Even though I didn’t see either one in its entirety, I wanted to do a public posting about them so as to pick them up in my all-the-movies-I’ve-ever-seen (well since I started keeping track here in 2003) list.
I should start off with these two “backstories”:
- I read The Hunger Games as part of my Mostly Social Book Club, and while I didn’t hate it, it’s not something I would have read on my own, but that’s one of the reasons I like being in a book club. Also, I wasn’t interested enough in it to invest the time to read the two follow-on books, although I did take five minutes to read the detailed plot descriptions of both Catching Fire and Mockingjay in Wikipedia just to see how it all played out.
- During my childhood, I absolutely loved the Gothic soap opera, Dark Shadows. We rushed home from school—it was on during the time I was 9-13 years old—to watch the latest installment.

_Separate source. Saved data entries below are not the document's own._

- hexagonal tungsten disulfide (0001) covered by cubic scandium trialuminide (111): r²SCAN+rVV10 with HSE06 band edges (remark: this method failed a lab check: a barrier's change between two metals on one substrate) Schottky barrier Φn 0.36 eV, Schottky barrier Φp 1.15 eV
- TiCr2 on AlGaAs2(110): r²SCAN with HSE06 band edges (remark: this method failed its lab check) Schottky barrier Φn 0.77 eV, Schottky barrier Φp 0.97 eV
- hexagonal cadmium sulfide (11-20) covered by cubic tantalum nitride (100): r²SCAN+rVV10 with HSE06 band edges (remark: this method failed a lab check: a barrier's change between two metals on one substrate) Schottky barrier Φn 0.08 eV, Schottky barrier Φp 2.11 eV
- palladium/cadmium selenide (0001) Schottky junction: r²SCAN with HSE06 band edges (remark: this method failed a lab check: a barrier's change between two contacts on one III–V crystal; this method failed a lab check: a barrier's change between two nitrides or other such compounds on Si or Ge) Schottky barrier Φn 0.08 eV, Schottky barrier Φp 1.33 eV [lab value: Pd on CdSe: Schottky barrier for electrons 0.42 eV (n-type)]
- rhombohedral alumina(0001) covered by L10 NbIr(101): r²SCAN+rVV10 with HSE06 band edges (remark: this method failed a lab check: a barrier's change between two metals on one substrate) Schottky barrier Φn 4.27 eV, Schottky barrier Φp 3.92 eV
- ScPd3 on GaAs(110): r²SCAN with HSE06 band edges (remark: this method failed its lab check) Schottky barrier Φn 0.82 eV, Schottky barrier Φp 0.41 eV
- Cr(110) on Sr-ended SrHfO3(101) (orthorhombic perovskite structure): r²SCAN+rVV10 with HSE06 band edges Schottky barrier Φn 1.83 eV
- zinc oxide (10−10)–gold(001) interface: r²SCAN+rVV10 with HSE06 band edges Schottky barrier Φn 0.68 eV [lab value: Au on ZnO: Schottky barrier for electrons 0.65 eV (298 K, vacuum-cleaved surface, photoresponse)]
- Si→Ga substitution at the NiSi(010)/Si(001) junction interface, 1.69×10¹⁴ per cm²: hybrid DFT (HSE06) (remark: an idealized interface; the same calculation in r2SCAN failed its lab check) n-type Schottky barrier height 0.72 eV, Schottky barrier height for holes 0.43 eV
- Os on Si(001): r²SCAN with HSE06 band edges Schottky barrier Φn 0.58 eV, Schottky barrier Φp 0.54 eV [lab value: Os on Si: Schottky barrier for electrons 0.7 eV (300 K, n-type)]
- hexagonal molybdenum ditelluride (0001) covered by cubic ZrIr3(111): r²SCAN+rVV10 with HSE06 band edges (remark: this method failed a lab check: a barrier's change between two metals on one substrate) Schottky barrier Φn 0.38 eV, Schottky barrier Φp 0.83 eV
- amorphous PrYO3 on 4H-SiC: r²SCAN with hybrid band edges (remark: a learned potential made the glass; this method failed a lab check: barrier for electrons; 4f levels left out) CBO (insulator relative to the semiconductor) 0.082 eV
- TaMoN/O-terminated diamond(100) Schottky junction: r²SCAN with HSE06 band edges (remark: this method failed its lab check) Schottky barrier Φn 3.38 eV, Schottky barrier Φp 1.92 eV
- Hf3Si2/diamond(111) Schottky junction: r²SCAN with HSE06 band edges (remark: this method failed its lab check) Schottky barrier Φn 4.03 eV, Schottky barrier Φp 1.27 eV
- ScNi2Ga on CdTe(110): r²SCAN with HSE06 band edges (remark: this method failed its lab check) Schottky barrier Φn -0.32 eV, Schottky barrier Φp 1.56 eV
- Gd3Si5/silicon(110) Schottky junction, with F segregation: r²SCAN with HSE06 band edges (remark: this method failed its lab check; 4f levels left out) Schottky barrier Φn 0.39 eV, Schottky barrier Φp 0.73 eV
- silver/InAlP2(110) Schottky junction: r²SCAN with HSE06 band edges (remark: this method failed a lab check: a barrier's change between two contacts on one III–V crystal; this method failed a lab check: a barrier's change between two nitrides or other such compounds on Si or Ge) Schottky barrier Φn 1.41 eV, Schottky barrier Φp 0.83 eV
- TiCo2/3C-SiC(100) Schottky junction: r²SCAN with HSE06 band edges (remark: this method failed its lab check) Schottky barrier Φn 0.65 eV, Schottky barrier Φp 1.57 eV
- hexagonal tungsten diselenide (0001) covered by antifluorite diiridium phosphide (111): r²SCAN+rVV10 with HSE06 band edges (remark: this method failed a lab check: a barrier's change between two metals on one substrate) Schottky barrier Φn 0.69 eV, Schottky barrier Φp 0.72 eV
- tin dioxide (101)–platinum(001) interface: r²SCAN+rVV10 with HSE06 band edges Schottky barrier Φn 0.35 eV
- trichromium silicide/silicon(100) Schottky junction, with Ge segregation: r²SCAN with HSE06 band edges (remark: this method failed its lab check) Schottky barrier Φn 0.55 eV, Schottky barrier Φp 0.57 eV
- bismuth oxide (010)–nickel(111) interface: r²SCAN+rVV10 with HSE06 band edges (remark: the interface didn't stay intact) Schottky barrier Φn 1.08 eV
- Y2In/SiGe(100) Schottky junction: r²SCAN with HSE06 band edges (remark: this method failed its lab check) Schottky barrier Φn 0.33 eV, Schottky barrier Φp 0.70 eV
- NiSi(001)/Si(001) interface with W substituted for Ni, 1.12×10¹⁴ per cm²: DFT (r2SCAN) (remark: a lone dopant may differ; an idealized interface; this method failed its lab check) n-type Schottky barrier height 0.60 eV, Schottky barrier height for holes 0.18 eV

First-principles data

HSE06 gives Ca substituting for Ba in BaCN2 (R-3c) (1 in 12) a calculated max. energy gap near E_F of 3.330 eV and a calculated energy gap between occupied and unoccupied states of 3.330 eV.
PBEsol predicts that tantalum on the niobium site (4-fold site) in NaNb3O8 (Pmmn) (substitution level 1/12) has a calculated max. energy gap near E_F of 2.611 eV and a calculated energy gap between occupied and unoccupied states of 2.611 eV.
r2SCAN gives the neutral fluorine vacancy in AlSeO4F (P-1) (supercell of 28 atoms) (remark: doubtful: the cell, or its vacuum, may be too small for this result) a calculated max. energy gap near E_F of 1.332 eV and a calculated energy gap between occupied and unoccupied states of 1.049 eV.
HSE06 gives stannite-type Cu2ZnSnSe4 a calculated max. energy gap near E_F of 0.612 eV and a calculated energy gap between occupied and unoccupied states of 0.612 eV. In experiments on Cu2ZnSnSe4 (kesterite, I-4), the band gap is 1.0 eV (approximate value).
ωB97X predicts that the neutral yttrium vacancy in Y2LuAlO6 (R-3) (supercell of 30 atoms) (remark: doubtful: the moment doesn't fit the electron count, so bands are partly filled on this k-mesh) has a calculated max. energy gap near E_F of 3.973 eV, a calculated energy gap between occupied and unoccupied states of 0.000 eV, a total magnetic moment per cell of 2.5 Bohr magnetons and a maximum atom-resolved spin moment of 0.645 Bohr magnetons.
HSE06+D3(BJ) predicts that zinc on the gold site (next to 2 Br) in Au4FBr3 (Cmm2) (substitution level 1/16) has a calculated max. energy gap near E_F of 1.467 eV and a calculated energy gap between occupied and unoccupied states of 0.000 eV.
LAK gives FrRb3Se2 (P-4m2) a calculated max. energy gap near E_F of 1.717 eV and a calculated energy gap between occupied and unoccupied states of 1.717 eV.
r²SCAN+rVV10 gives lead on the indium site in AgInTe2 (Pna21) (substitution level 1/8) a calculated max. energy gap near E_F of 0.384 eV and a calculated energy gap between occupied and unoccupied states of 0.000 eV. Measurements on undoped AgInTe2 (I-42d) find a band gap of 1.04 eV.
HSE06+D3(BJ) predicts that bismuth on the selenium site (site 3 of 4) in delta-GaSe (P63mc) (substitution level 1/24) (remark: doubtful) has a calculated max. energy gap near E_F of 1.108 eV. When GaSe (P63mc) is measured, the band gap is 2.3 eV (film, 3 layers, 77 K, scanning tunnelling spectroscopy).
AM05 predicts that Cd11CuZn2S2Te12 (P1) has a calculated max. energy gap near E_F of 0.507 eV and a calculated energy gap between occupied and unoccupied states of 0.000 eV.
DD-RSH-CAM predicts that a neutral tin-on-bromine antisite defect (2-fold site) in SnBr2 (P63/m) (supercell of 36 atoms) (remark: doubtful) has a calculated max. energy gap near E_F of 1.428 eV. Experiment gives undoped SnBr2 (Pnma) a band gap of 3.4 eV (powder, 300 K, diffuse reflectance).
r2SCAN gives ScCuSe2 (P2/m) a calculated max. energy gap near E_F of 0.467 eV and a calculated energy gap between occupied and unoccupied states of 0.467 eV.
HSE06 gives carbon on the nitrogen site (next to 3 In, 1 Sc and 2 Y) in YScInN3 (P2/m) (substitution level 1/12) a calculated max. energy gap near E_F of 1.654 eV and a calculated energy gap between occupied and unoccupied states of 0.000 eV.
HISS gives the neutral selenium vacancy (site 2 of 3) in a sheet of WMoSSe3 (supercell of 36 atoms) a calculated max. energy gap near E_F of 1.756 eV and a calculated energy gap between occupied and unoccupied states of 1.756 eV.
HISS predicts that the neutral aluminum vacancy (site 2 of 2) in Ga4Al2PAs5 (R3) (supercell of 48 atoms) has a calculated max. energy gap near E_F of 1.086 eV and a maximum atom-resolved spin moment of 0.324 Bohr magnetons.
RS-DDH predicts that ZnInGaSe3Te (P1) has a calculated max. energy gap near E_F of 1.969 eV and a calculated energy gap between occupied and unoccupied states of 1.969 eV.
optB88-vdW gives platinum on the nickel site in 2H-BaNiO3 (substitution level 1/6) a calculated max. energy gap near E_F of 0.968 eV and a calculated energy gap between occupied and unoccupied states of 0.968 eV.
r²SCAN0 gives scandium on the gallium site in wurtzite GaN (P63mc) (substitution level 1/18) a calculated max. energy gap near E_F of 4.297 eV and a calculated energy gap between occupied and unoccupied states of 4.297 eV. Experiment gives undoped GaN (2H, P63mc) a band gap of 3.39 eV (300 K).
r2SCAN predicts that mercury on the silver site in AgNO3 (R-3c) (substitution level 1/6) has a calculated max. energy gap near E_F of 0.933 eV and a calculated energy gap between occupied and unoccupied states of 0.291 eV.
HSE06+D3(BJ) gives sulfur on the selenium site (site 1 of 5) in Mo4Se5Te3 (Cm) (x_S = 10%) a calculated max. energy gap near E_F of 1.164 eV and a calculated energy gap between occupied and unoccupied states of 1.164 eV.
r²SCAN+rVV10 gives a neutral Sr vacancy in Sr2CaMoN4 (Pmn21) (32-atom cell) a calculated max. energy gap near E_F of 2.152 eV and a calculated energy gap between occupied and unoccupied states of 0.026 eV.
HSE12s gives Ni substituting for Ir in a sheet of IrSF (1 in 12) a calculated max. energy gap near E_F of 2.080 eV, a total magnetic moment per cell of 1 Bohr magnetons and a maximum atom-resolved spin moment of 1.616 Bohr magnetons.
B3LYP gives orthorhombic AgCNS (Pnnm) a calculated max. energy gap near E_F of 3.655 eV and a calculated energy gap between occupied and unoccupied states of 3.655 eV. Measurements on AgCNS (C2/c) find a band gap of 3.4 eV (powder, nanostructure, diffuse reflectance).
LDA gives a neutral magnesium-on-gallium antisite defect (site 2 of 2) in Mg3Ga2GeO8 (Cm) (supercell of 28 atoms) (remark: doubtful) a calculated max. energy gap near E_F of 2.162 eV.
HISS predicts that a freestanding sheet of Al2S3 has a calculated max. energy gap near E_F of 4.680 eV and a calculated energy gap between occupied and unoccupied states of 4.680 eV.
DSH gives silicon on the gallium site (site 1 of 3) in In3Ga3Al2P8 (Pm) (substitution level 1/6) a calculated max. energy gap near E_F of 1.204 eV and a calculated energy gap between occupied and unoccupied states of 0.000 eV.
PBEsol gives barium on the rubidium site (next to 8 Rb and 6 Sb) in Rb5CuSb2 (R-3m) (substitution level 1/20) a calculated max. energy gap near E_F of 0.605 eV and a calculated energy gap between occupied and unoccupied states of 0.000 eV.
HSE06 gives CdHgSTe (I212121) a calculated max. energy gap near E_F of 0.667 eV and a calculated energy gap between occupied and unoccupied states of 0.667 eV.
HSE06 gives Au substituting for Si in akimotoite (MgSiO3) (R-3) (25% Au) a calculated max. energy gap near E_F of 2.194 eV, a calculated energy gap between occupied and unoccupied states of 1.970 eV, a total magnetic moment per cell of 1 Bohr magnetons and a maximum atom-resolved spin moment of 0.394 Bohr magnetons. Experiment gives undoped MgSiO3 (enstatite, Pbca) a band gap of 8.8 eV (300 K, normal-incidence specular reflectance).
LDA gives W3MoSSe7 (Cm) a calculated max. energy gap near E_F of 0.890 eV and a calculated energy gap between occupied and unoccupied states of 0.890 eV.
r2SCAN gives Mg4Zn4S7Se (P3m1) a calculated max. energy gap near E_F of 2.621 eV and a calculated energy gap between occupied and unoccupied states of 2.621 eV.
HSE06 predicts that CaMg5Se6 (C2/m) has a calculated max. energy gap near E_F of 3.025 eV and a calculated energy gap between occupied and unoccupied states of 3.025 eV.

First-principles data

Task: estimate the r²SCAN shifted to the HSE06 gap result for Na2MgRhF8 in Cmmm, no. 65.
Answer: refractive index n_a at 589 nm 1.59, refractive index n along [010] at λ = 589 nm 1.51 and refractive index along the c axis at 589 nm 1.59

Q: What does hybrid DFT (HSE06) give for K3LaEr2S6 in C2/m, no. 12 (remark: 4f levels left out)?
A: The calculated E_g is 3.34 eV.

Task: estimate the r²SCAN+U result for Zn2VO4 in C2/m, no. 12.
Answer: stiffness coefficient c46 -12.9 GPa

Q: What does DFT (r2SCAN) give for Y4PtAsS2 in P2/m?
A: The total DOS at the Fermi energy calculated with SOC is 0.50 per eV per atom.

Task: estimate the DFT (r2SCAN) result for MgCu4Bi in F-43m, no. 216.
Answer: unscreened Drude plasma energy 5.34 eV, position of the lowest plasmon resonance 14.56 eV, quasi-static Q_LSPR (−ε_1/ε_2) at 633 nm 0.37, solar absorptivity of the opaque material 34 %, T_vis of a 10 nm film 19 % and average interband dielectric loss factor ε″ over the 800–2500 nm band 44

Task: estimate the DFT (r2SCAN) result for RuRh3In4 in P4/mmm.
Answer: per-atom electron population of the occupied Ru(4d) states 7.6, normalized first moment of the occupied Ru 4d projected density of states about E_F -1.70 eV, per-atom electron population of the occupied Rh(4d) states 8.5, normalized first moment of the occupied Rh 4d projected density of states about E_F -2.46 eV, per-atom electron population of the occupied In(5s) states 0.9 and normalized first moment of the occupied In 5s projected density of states about E_F -6.84 eV

Q: What does DFT (r2SCAN) give for Ca2LaPtO6 in P21/c, no. 14?
A: The Pt atomic magnetic moment μ(Pt) is 0.34 μB.

Q: What does DFT (r2SCAN) give for KCdZnF6 in P312, no. 149?
A: The calculated E_g is 0.00 eV.

Task: estimate the DFT (r2SCAN) result for Ti6CrSn2 in P-62m, no. 189.
Answer: net magnetization 0.00 Bohr magnetons per atom

Task: estimate the DFT (r2SCAN) result for Cu2ZrSeS2 in C2/m, no. 12.
Answer: shear modulus 22.0 GPa, Young's modulus of elasticity 57.7 GPa, lateral contraction ratio ν 0.31, density 4.96 g/cm³, bulk modulus (K) 44.8 GPa and universal anisotropy index (5G_V/G_R + K_V/K_R − 6) 1.2

Q: What does DFT (r2SCAN) give for YMg7 in I4/mmm, no. 139?
A: The bulk modulus K is 41 GPa.

Task: estimate the DFT (r2SCAN) result for Sr2NiRhZn6 in Fm-3m, no. 225.
Answer: per-atom electron population of the occupied Ni(3d) states 9.1, normalized first moment of the occupied Ni 3d projected density of states about E_F -2.10 eV, per-atom electron population of the occupied Rh(4d) states 8.9, normalized first moment of the occupied Rh 4d projected density of states about E_F -2.57 eV, per-atom electron population of the occupied Zn(3d) states 10 and normalized first moment of the occupied Zn 3d projected density of states about E_F -7.15 eV

Q: What does r²SCAN+rVV10 give for Sb-121 Moessbauer spectrometry of Ba6SbP2I3 in C2/m, no. 12?
A: The chemical isomer shift of antimony with respect to InSb is 1.16 mm/s, the e²qQ for Sb is -2.09 mm/s, the principal component of the electric field gradient at the antimony site is 4.76 ×10²¹ V/m² and the antimony electric field gradient (EFG) asymmetry parameter is 0.04.

Q: What does DFT (r2SCAN) give for Am2PoO2 in I4/mmm?
A: The Am atomic magnetic moment μ(Am) is 5.50 μB, the Po atomic magnetic moment μ(Po) is -0.26 μB and the O atomic magnetic moment μ(O) is -0.09 μB.

Q: What does DFT (r2SCAN) give for Fe3Ge in Pm-3n?
A: The shear modulus is 69.6 GPa, the Young's modulus of elasticity is 183 GPa, the lateral contraction ratio ν is 0.31, the density is 8.04 g/cm³, the bulk modulus (K) is 163 GPa and the universal anisotropy index (5G_V/G_R + K_V/K_R − 6) is 2.4.

Q: What does DFT (r2SCAN) give for SrNi2Cu3 in P6/mmm, no. 191?
A: The imaginary part of the interband dielectric function at 0.5 eV is 37, the imaginary part of the interband dielectric function at 0.75 eV is 46, the imaginary part of the interband dielectric function at 1 eV is 41, the imaginary part of the interband dielectric function at 1.25 eV is 24, the imaginary part of the interband dielectric function at 1.5 eV is 18 and the imaginary part of the interband dielectric function at 2 eV is 13.

Task: estimate the DFT (r2SCAN) result for HfZr2NbN in P4/mmm, no. 123.
Answer: reflectance at 450 nm 50 %, reflectance at 550 nm 54 %, reflectance at 633 nm 57 % and reflectance at 650 nm 57 %

Q: What does r²SCAN+rVV10 give for Ce2NI3 in C2/m, no. 12?
A: The electron effective mass is 3.00 m0.

Q: What does DFT (r2SCAN) give for La6YAl in P4/mmm, no. 123?
A: The N_5d(E_F) of La in states/(eV·La atom) is 1.14, the N_4f(E_F) of La in states/(eV·La atom) is 0.12, the N_4d(E_F) of Y in states/(eV·Y atom) is 1.10 and the N_3p(E_F) of Al in states/(eV·Al atom) is 0.42.

Task: estimate the r²SCAN+U result for LiZnVF6 in P321, no. 150.
Answer: calculated minimum direct band gap 1.86 eV

Task: estimate the r²SCAN+rVV10 result for AgIn3P2Te2 in P-4m2, no. 115.
Answer: electron effective mass 0.07 m0

Task: estimate the r²SCAN shifted to the HSE06 gap result for Pd2P2O7 in C2/c.
Answer: lowest photon energy with direct absorption coefficient α_dir ≥ 1 μm⁻¹ 3.00 eV, calculated offset of the absorption onset above the band gap 0.14 eV, lowest photon energy with direct absorption coefficient α_dir ≥ 10 μm⁻¹ 3.14 eV, direct contribution to the absorption coefficient at 589 nm 0.00 per μm and photovoltaic efficiency limit of a 0.5 μm film from direct optical transitions 4.4 %

Q: What does DFT (r2SCAN) give for BaP2TeS8 in R-3, no. 148?
A: The calculated smallest direct gap including spin–orbit coupling (SOC) is 1.40 eV.

Task: estimate the DFT (r2SCAN) result for Mg2Ag3Sn in P2/m, no. 10.
Answer: per-atom electron population of the occupied Ag(4d) states 9.9, normalized first moment of the occupied Ag 4d projected density of states about E_F -5.54 eV, per-atom electron population of the occupied Sn(5s) states 1.7, normalized first moment of the occupied Sn 5s projected density of states about E_F -7.41 eV, per-atom electron population of the occupied Sn(5p) states 3.4 and normalized first moment of the occupied Sn 5p projected density of states about E_F -3.30 eV

Q: What does DFT (r2SCAN) give for Ca9O2F14 in P-3, no. 147?
A: The formation energy from the elements is -4.04 eV atom⁻¹.

Q: What does DFT (r2SCAN) give for Hf3P in P42/n?
A: The mean Bader charge on hafnium atoms is 0.70 e and the mean Bader charge on phosphorus atoms is -2.10 e.

Q: What does DFT (r2SCAN) give for Ti3Pd12Al in P4/mmm, no. 123?
A: The λ at the reflectance dip is 480 nm and the reflectance R(λ_dip) is 58 %.

Q: What does DFT (r2SCAN) give for SrYAl6 in Pmm2, no. 25?
A: The imaginary part of the interband dielectric function at 0.5 eV is 85, the imaginary part of the interband dielectric function at 0.75 eV is 43, the imaginary part of the interband dielectric function at 1 eV is 36, the imaginary part of the interband dielectric function at 1.25 eV is 37, the imaginary part of the interband dielectric function at 1.5 eV is 37 and the imaginary part of the interband dielectric function at 2 eV is 30.

Task: estimate the DFT (r2SCAN) result for AgS in Cmcm, no. 63.
Answer: λ at the reflectance dip 530 nm and reflectance R(λ_dip) 10 %

Q: What does r²SCAN+rVV10 give for Y4BiTeSe2 in P2/m, no. 10?
A: The bulk modulus K is 74 GPa.

Q: What does DFT (r2SCAN) give for Fe4GaAl5 in Pmmm, no. 47?
A: The bulk modulus K is 113 GPa.

Q: What does DFT (r2SCAN) give for CuP4N7 in Pmn21, no. 31?
A: The electron effective mass is 1.40 m0.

I have been waiting for the films of each of these to come to the nearby “$2.00 movie theater,” as I knew there was a chance that I might not like them as much as I wanted to. Lucky for me, as it turned out, they both came at the same time.
To that end, I went to the 3:35 showing of The Hunger Games, and after sitting through an excruciating series of way too many previews—all of which consisted exclusively of shoot-’em-up, bang-’em-up, blow-’em-up “action sequences” that I supposed were meant to induce some testosterone-producing response in me, but clearly did not, but I truly digress…—the “feature film” finally started.
After about 40 minutes into the film, I decided that I’d gotten the gist of how they were going to portray the story, which I of course already knew. I wanted to see how they were going to portray the showing of the names of the killed tributes in the sky, and I left shortly after they did that.
It wasn’t bad, per se, I just wasn’t engaged enough in it to invest another almost two hours to watch what I already knew was going to happen. Especially since I did not like the ending of the book.
Exiting that theater, I made my way to another one in the complex that was showing Dark Shadows, and the (dark) force was with me, as all of those excruciating previews were over and the opening scene showing a sign that said “Welcome to Collinsport,” was on. Perfect.
After about 40 minutes—I guess that’s now my official tolerance level—I decided, “Okay, I get the gist of how they’re portraying this, and I really don’t care for it.”
I particularly didn’t like the way Johnny Depp was playing Barnabas, and I really disliked the portrayal of Julia Hoffman, who along with Barnabas, was one of my favorite characters in the soap opera. Also playing into the bias, I’m sure, was that I never have been a big Tim Burton fan.
With all of that said, I did do some reflection considering this about myself:
I thought about my feeling of not wanting to invest another two hours in a movie whose ending I already knew, when I had so many other things that I could be doing, and I thought about whether that meant: 1) that I value my time too much to “waste,” or 2) that I can’t “just relax” for two hours.
I can’t say that I came to any conclusion, but it was one of those things about myself that made me go, “Hmmmm.”